In a ruling, authored by Justice Mansoor Ali Shah, the Court ordered the National Accountability Bureau (NAB) to comply with the quota in job allocated for the PWDs and submit a compliance report with the additional registrar (Judicial) within a month.
“NAB is directed to immediately comply with the provisions of the Ordinance and earmark posts representing 3% quota for PWDs across the institution at all tiers and submit a compliance report with the Additional Registrar (Judicial) of the this Court within a month,” said the six-page judgment.
“In case the said report is not filed, the officer shall fix this case before the Court for appropriate orders against the Chairman NAB”, the judgment, authored by Justice Shah, added, while setting aside an Islamabad High Court’s (IHC) order.
The apex court also directed NAB to appoint the petitioner as assistant director in an appropriate wing and fit for an office job, in accordance with the offer letter with effect from July 16, 2015. The ruling noted that the court had been informed that NAB had 741 sanctioned posts for assistant director.
The judgment noted that there was a 3% quota in the jobs for the PWDs. It said that it was important for the public and private sector institutions, including NAB, to understand that within Pakistan, the population of PWDs varied between 3.3 million to 27 million.
Justice Shah said that “it remains pivotal to consider the importance of PWDs towards human capital development”, particularly towards employment, underscoring that with their inclusion and accessibility towards employment, there would be improvements at the societal level and for the families of PWDs.
“Employment is important to all persons, without which inclusion in society and economic freedom would not be possible. Without employment, there is a greater risk of detrimental effects to the physical and mental health of the individual,” Justice Shah wrote.
“Work and contribution to society has been central to human society and holds great power over the self-esteem of those participating in society. For PWDs this would be greater given the stigmatization typically associated with them,” he added.
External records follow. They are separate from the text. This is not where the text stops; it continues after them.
Calculated properties

Crystal, Space group, System, Theory, Remark, Result, lab value
Ta2NbO6, P42/mnm, -, GGA-PBEsol, -, compression modulus 256 GPa, -
Pt2SnBi, Pmmn, "(100) surface, 8.4 Å film", GGA-PBEsol, doubtful, density of states within about 0.2 eV of the Fermi energy 0.577 states/eV per atom, -
intermetallic Mn3Fe, "P6_3/mmc, No. 194", "(0001)-oriented surface, 11.7 Å film", HSE, -, density of states within about 0.2 eV of the Fermi energy 0.554 states/eV per atom, -
magnesium indium vanadium oxide MgIn2VO6, "R3, No. 146", "neutral vanadium antisite on the Mg site, 40-atom cell", DFT-LDA, -, density of states within about 0.4 eV of the Fermi energy 0.403 states/eV per atom; spin polarization around the Fermi energy 98.69 %; total spin moment m_s of the cell 7 μB; highest spin magnetic moment among all atomic sites 1.613 μB, -
NaZnSO4F, C2/c, "neutral Na vacancy, 32-atom cell, from the pure elements", r2SCAN+D4, -, formation energy 5.7 eV, -
intermetallic TaW2Mo4, "Cm, No. 8", "(010)-oriented surface, 4.7 Å film", r²SCAN, -, WF 3.9 eV, -
YIrZn, P31m, "neutral Y-on-Ir antisite (next to 3 Y and 6 Zn), 27-atom cell", HSE, -, density of states within about 0.4 eV of the Fermi energy 0.489 states/eV per atom, -
ordered Ga0.75Al0.25BN2, "Cm, No. 8", "neutral Ga vacancy (site 1 of 2), 32-atom cell", Hartree-Fock, doubtful, calculated largest energy gap near the Fermi level 8.549 eV, -
ordered Mg0.5Cd0.5Te, "I-42d, No. 122", -, r2SCAN+D3(BJ)+SOC, -, m_h* (harmonic average over directions) 0.308 mₑ, -
ordered Hf0.5Ti0.5TaSe4, "P-1, No. 2", -, PBEsol+DMFT, -, calculated E_gap 0.0 eV, -
ThSi2-type YSi2, I41/amd, "(110) surface, 8.3 Å film", HSE, -, WF 3.9 eV, YSi2 (phase not stated): work function = 3.2 eV (thermionic emission)
intermetallic Co4PdNi, "Amm2, No. 38", "(110)-oriented surface, 6.4 Å film", HSE, "doubtful: the cells may be in different spin or electronic states, so their differences needn't come from the stated change", net magnetization 1.6 μ_B/atom, -
Zn3V2O8, Cmce, "Bi substituting for V, 1 in 4", HSE, -, calculated largest energy gap near the Fermi level 2.747 eV; calculated occupied-unoccupied gap 2.747 eV, "undoped Zn3V2O8 (Cmce): band gap = 2.96 eV (powder, UV-vis absorption edge with integrating sphere)"
Ge2Si2C, Cm, "(010) surface, 3.6 Å film", vdW-DF3-opt1, doubtful: it includes the strain energy of another functional's geometry, specific surface energy 1.0 J/m2, -
Au, Im-3m, "Cr substituting for Au, 12.5% Cr", GGA-PBEsol, -, lattice constant a 3.231 Å; ⟨d⟩ from the doped site to its 8 NNs 2.813 Å; volume change per atom -1.229 %, -
ordered WS1.5Se0.5, "Cm, No. 8", "free-standing 2D crystal, 2 layers", PET-OMat-S+D3(BJ) (machine-learned potential), -, cleaving energy 0.6 J/m2, -
intermetallic Au5Cu3, "P4/mmm, No. 123", "(110)-oriented surface, 10.0 Å film", EAM (force field), -, specific surface energy 1.2 J/m2, -
lithium copper oxide Li5CuO4, "P-1, No. 2", -, r2SCAN-L, doubtful, conduction-band effective mass 1.48 mₑ, -
barium arsenide Ba2As, -, "(100)-cut slab, about 10 Å thick, with Sr for the outermost Ba", optB88-vdW, -, WF 2.3 eV, -
SiO2, "P1, No. 1", "Sn substituting for Si (site 1 of 4), 1 in 16", GGA-PBEsol, -, substitution energy 4.8 eV, -
Mg2CoWO6, R3, "Ag substituting for Mg (site 1 of 2), 1 in 8", r2SCAN+rVV10, "doubtful: the run may have ended in a false, metastable or unconverged electronic or spin state", highest spin magnetic moment among all atomic sites 2.793 μB, -
ordered ZrSe0.5TeS0.5, "Cm, No. 8", -, LAK, doubtful: it includes the strain energy of another functional's geometry, formation energy -1.3 eV/atom, -
calcium lanthanum silver fluoride Ca2LaAgF8, "I4/mmm, No. 139", "Sr substituting for Ca, 1 in 4", r²SCAN, -, lattice constant a 5.630 Å; lattice constant c 11.34 Å; ⟨d⟩ from the doped site to its 8 NNs 2.484 Å; volume change per atom 2.494 %, -
scandium platinum telluride Sc6PtTe2, "P31m, No. 157", "neutral Pt antisite on the Te site, 27-atom cell, from the pure elements", GGA-PBEsol, -, formation energy 0.8 eV, -
Cu2CrSe4, I-42m, "sheet, 3 layers", HISS, -, E_vac − E_VBM 5.7 eV, -
intermetallic TiAu4, "I4/m, No. 87", -, HSE, -, calculated E_gap 0.0 eV, -
scandium indium oxide Sc6In2O, "Fm-3m, No. 225", -, GGA-PBEsol, -, formation energy -1.0 eV/atom, -
Sc2SbBi, Pbcm, "(100) surface, 8.3 Å film", optB88-vdW, -, density of states within about 0.2 eV of the Fermi energy 0.233 states/eV per atom, -
Ca2MgPt4Ge3, C222, "neutral Pt vacancy (site 2 of 3), 30-atom cell, from the pure elements", HSE, doubtful: it includes the strain energy of another functional's geometry, formation energy 1.5 eV, -
Mo2Ru5, R-3m, "(11-20) surface, 5.4 Å film", DFT-LDA, -, WF 4.4 eV, -
ordered Ga0.125Al0.875As0.5Sb0.5, "R3, No. 146", "neutral Al self-interstitial, 32-atom cell, from the pure elements", GGA-PBEsol, -, formation energy 1.7 eV, -
La4Se3SO4, Cm, -, vdW-DF2, doubtful: it includes the strain energy of another functional's geometry, formation energy -2.8 eV/atom, -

“The social model views disability in the context of systematic barriers, social exclusions, and negative societal attitudes leading to the loss or limitation of opportunities to participate in political, economic, and social activities on equal footing with those who do not have disability.”
The judgment stressed that employment of PWDs was not a charity but a right. “Our constitutional values of equality and social justice, the fundamental rights to life, to carrying out a profession and to non-discrimination also extend to PWDs and make no distinction between PWDs and others,” it said.
“It is high time that public and private sector institutions in Pakistan wake up to this realization and protect the constitutional and legal rights of the persons with the disabilities in the country and extend them the care, sensitivity and priority they deserve in their polices and executive decisions.”
The court ordered it’s office to dispatch copies of the judgment to the NAB chairman and heads of all the public sector institutions to ensure that the disability quota was maintained in their institutions as per law and the internal polices of the institution were sensitised to fully recognise the presence and the rights of the PWDs.